GOAL OF THE EXERCISE
Use the text about homeless veterans to answer these questions.
(a) What has the Pentagon acknowledged about treating soldiers returning from Iraq?
(b) According to the Homeless Veterans coalition, around what share of all homeless Americans are veterans?
(c) How many homeless veterans does Dougherty say the VA serves each year?

┌─ EXCERPT

The Pentagon has acknowledged some early problems and delays in treating soldiers returning from Iraq but says the situation has been fixed.
Nearly 300,000 veterans are homeless on any given night, and almost half served during the Vietnam era, according to the Homeless Veterans coalition, a consortium of community-based homeless-veteran service providers. While some experts have questioned the degree to which mental trauma from combat causes homelessness, a large number of veterans live with the long-term effects of post-traumatic stress disorder and substance abuse, according to the coalition.
Some homeless-veteran advocates fear that similar combat experiences in Vietnam and Iraq mean that these first few homeless veterans from Iraq are the crest of a wave.
Advocates said seeing homeless veterans from Iraq should cause alarm. Around one-fourth of all homeless Americans are veterans, and more than 75 percent of them have some sort of mental or substance abuse problem, often PTSD, according to the Homeless Veterans coalition.
More troubling, experts said, is that mental problems are emerging as a major casualty cluster, particularly from the war in Iraq where the enemy is basically everywhere and blends in with the civilian population, and death can come from any direction at any time.
"You probably have close to 10 times the access points for service than you did 30 years ago," Dougherty said. "We may be catching a lot of these folks who are coming back with mental illness or substance abuse" before they become homeless in the first place. Dougherty said the VA serves around 100,000 homeless veterans each year.

└─
┌─ SUPPLIED DATA

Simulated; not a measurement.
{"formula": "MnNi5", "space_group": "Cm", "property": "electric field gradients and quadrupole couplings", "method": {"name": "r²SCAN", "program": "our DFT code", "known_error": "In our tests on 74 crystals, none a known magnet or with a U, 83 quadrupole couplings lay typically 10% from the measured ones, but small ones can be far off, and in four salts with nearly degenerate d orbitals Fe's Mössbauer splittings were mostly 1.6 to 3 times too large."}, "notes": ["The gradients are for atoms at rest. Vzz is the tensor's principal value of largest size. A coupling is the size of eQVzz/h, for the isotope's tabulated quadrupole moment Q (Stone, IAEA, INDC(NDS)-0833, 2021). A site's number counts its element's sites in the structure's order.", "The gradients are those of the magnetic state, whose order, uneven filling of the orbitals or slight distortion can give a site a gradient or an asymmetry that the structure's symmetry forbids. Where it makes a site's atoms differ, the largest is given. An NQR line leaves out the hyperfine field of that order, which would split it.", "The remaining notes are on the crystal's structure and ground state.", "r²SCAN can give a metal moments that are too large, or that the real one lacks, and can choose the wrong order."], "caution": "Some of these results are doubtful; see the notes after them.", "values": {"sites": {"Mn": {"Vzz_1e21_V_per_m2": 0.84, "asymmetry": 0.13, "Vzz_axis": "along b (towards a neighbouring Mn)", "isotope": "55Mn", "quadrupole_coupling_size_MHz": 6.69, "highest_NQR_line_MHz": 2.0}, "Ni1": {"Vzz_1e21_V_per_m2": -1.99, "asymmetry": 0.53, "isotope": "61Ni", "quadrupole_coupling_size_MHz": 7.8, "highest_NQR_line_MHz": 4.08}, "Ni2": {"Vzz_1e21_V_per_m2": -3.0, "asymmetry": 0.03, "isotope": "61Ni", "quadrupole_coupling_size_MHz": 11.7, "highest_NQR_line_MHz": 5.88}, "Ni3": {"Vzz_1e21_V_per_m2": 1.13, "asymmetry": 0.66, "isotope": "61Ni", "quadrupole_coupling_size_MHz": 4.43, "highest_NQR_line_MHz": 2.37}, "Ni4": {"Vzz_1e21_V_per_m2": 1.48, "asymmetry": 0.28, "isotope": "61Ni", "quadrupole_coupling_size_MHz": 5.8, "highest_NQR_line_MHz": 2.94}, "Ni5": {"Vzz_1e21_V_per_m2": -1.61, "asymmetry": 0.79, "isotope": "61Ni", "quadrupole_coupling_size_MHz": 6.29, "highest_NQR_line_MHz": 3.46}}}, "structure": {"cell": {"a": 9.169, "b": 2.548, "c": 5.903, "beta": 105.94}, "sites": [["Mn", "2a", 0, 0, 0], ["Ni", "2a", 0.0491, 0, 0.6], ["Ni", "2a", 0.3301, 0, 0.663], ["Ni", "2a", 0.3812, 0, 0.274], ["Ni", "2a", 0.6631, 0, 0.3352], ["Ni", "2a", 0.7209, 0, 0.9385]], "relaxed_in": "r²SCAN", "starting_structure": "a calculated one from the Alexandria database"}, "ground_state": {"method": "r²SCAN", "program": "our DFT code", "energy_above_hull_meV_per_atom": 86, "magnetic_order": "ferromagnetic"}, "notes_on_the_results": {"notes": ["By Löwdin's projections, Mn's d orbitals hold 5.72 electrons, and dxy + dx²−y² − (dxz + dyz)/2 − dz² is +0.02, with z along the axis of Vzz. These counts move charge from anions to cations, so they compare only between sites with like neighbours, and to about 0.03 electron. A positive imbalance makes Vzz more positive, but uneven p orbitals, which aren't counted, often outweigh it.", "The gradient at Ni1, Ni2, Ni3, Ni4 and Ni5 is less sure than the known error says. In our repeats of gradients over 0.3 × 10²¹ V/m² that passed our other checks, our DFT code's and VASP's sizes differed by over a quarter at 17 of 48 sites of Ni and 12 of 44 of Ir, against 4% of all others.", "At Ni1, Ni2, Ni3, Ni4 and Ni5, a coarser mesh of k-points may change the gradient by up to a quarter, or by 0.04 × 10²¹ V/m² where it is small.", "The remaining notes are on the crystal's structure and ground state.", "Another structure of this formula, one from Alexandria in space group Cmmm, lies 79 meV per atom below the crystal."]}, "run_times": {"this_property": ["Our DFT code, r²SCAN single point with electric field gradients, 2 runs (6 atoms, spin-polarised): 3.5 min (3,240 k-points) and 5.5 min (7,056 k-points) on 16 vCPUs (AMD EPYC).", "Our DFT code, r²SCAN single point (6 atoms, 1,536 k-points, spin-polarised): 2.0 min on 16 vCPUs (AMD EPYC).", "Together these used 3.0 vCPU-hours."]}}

└─

ANSWER SECTION
(a) Some early problems and delays
(b) Around one-fourth
(c) Around 100,000